This effect, which is sometimes also referred to as ‘camera shake’, shakes the camera (or the world) in order to communicate a significant event –– often an explosion, taking damage, or similar high-impact actions. Nijman [8] and Jonasson & Purho [70] both mention screen shake. Lerping and easing functions [106, 107] form the technical basis of the implementation of dynamic cinematography like screen shake. Instead of randomly moving the camera, a carefully selected easing function in a semantically significant direction, communicates more information about what has happened, giving the designer more control over what is communicated to the player.

Iii-B2 Recoil

When the player character is slightly pushed back, e.g. after firing a gun. Nijman [8] describes an implementation in detail, where the firing of a bullet shakes the screen while also pushing the player character a few pixels back, resulting in a side-effect with gameplay implications.

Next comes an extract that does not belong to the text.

{"compound": "hexagonal La2O3", "space_group": "P-3m1, trigonal", "system": "H interstitial, charge 0, spin 1/2, about D3d symmetry, nucleus: La with 7 O at 2.37 to 2.74 Å and 1 H at 2.74 Å, 2.74 Å from the atom with the most spin, mean of 6 alike", "method": "DD-PBE0 on HSE06 geometries", "remark": "this charge is never the stable one; the isotropic part lacks core polarization", "isotropic ¹³⁹La hyperfine coupling a [MHz]": -18.8, "axial ¹³⁹La hyperfine coupling b (A∥ = a + 2b) [MHz]": 0.48}
{"compound": "H2PO4⁻-assisted hydrolysis of the Si–N bond in Si(NH2)3-NHSiH3 (a silicon nitride cluster model) in aqueous solution", "system": "microsolvated by 3 extra waters, 1 mol/L etchant, associative route", "method": "ωB97M-V/SMD//B3LYP-D4", "remark": "this method missed its lab check; another path, with a much lower barrier, may be taken instead; ωB97M-V's Si-N barriers are far below those from measured etch rates", "Gibbs energy barrier at 25 °C (largest rise from the reactants or any minimum reached first) [kJ/mol]": 35.8, "log10 of the Eyring rate per bond in s⁻¹ (25 °C, 1 mol/L of etchant)": 6.5, "log10 of the second-order Eyring rate constant per bond in L mol⁻¹ s⁻¹ (25 °C, dilute limit)": 6.5}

A more sophisticated way of achieving something similar is to use inverse kinematics. God of War [170] uses inverse kinematics to model the reaction of the body of the player character when catching his axe [108]. Not only the arm but the whole body of the character reacts.

Iii-B3 One-shot Particles

Particle systems [109, 110, 111] are a staple of juicy game design [112, 70]. Practitioners apply them according to context and sophisticated examples feature many layers of particles accompanied by other techniques from this list, like screen shake and sound effects. Some simple particle systems can be faked by using textures (see [8]). Rockenbeck [113] demonstrates a state-of-the-art particle pipeline and explains how it was used in inFAMOUS: Second Son [171]. Vainio [114] describes how this particular system fits into the wider picture of a modern visual effect pipeline.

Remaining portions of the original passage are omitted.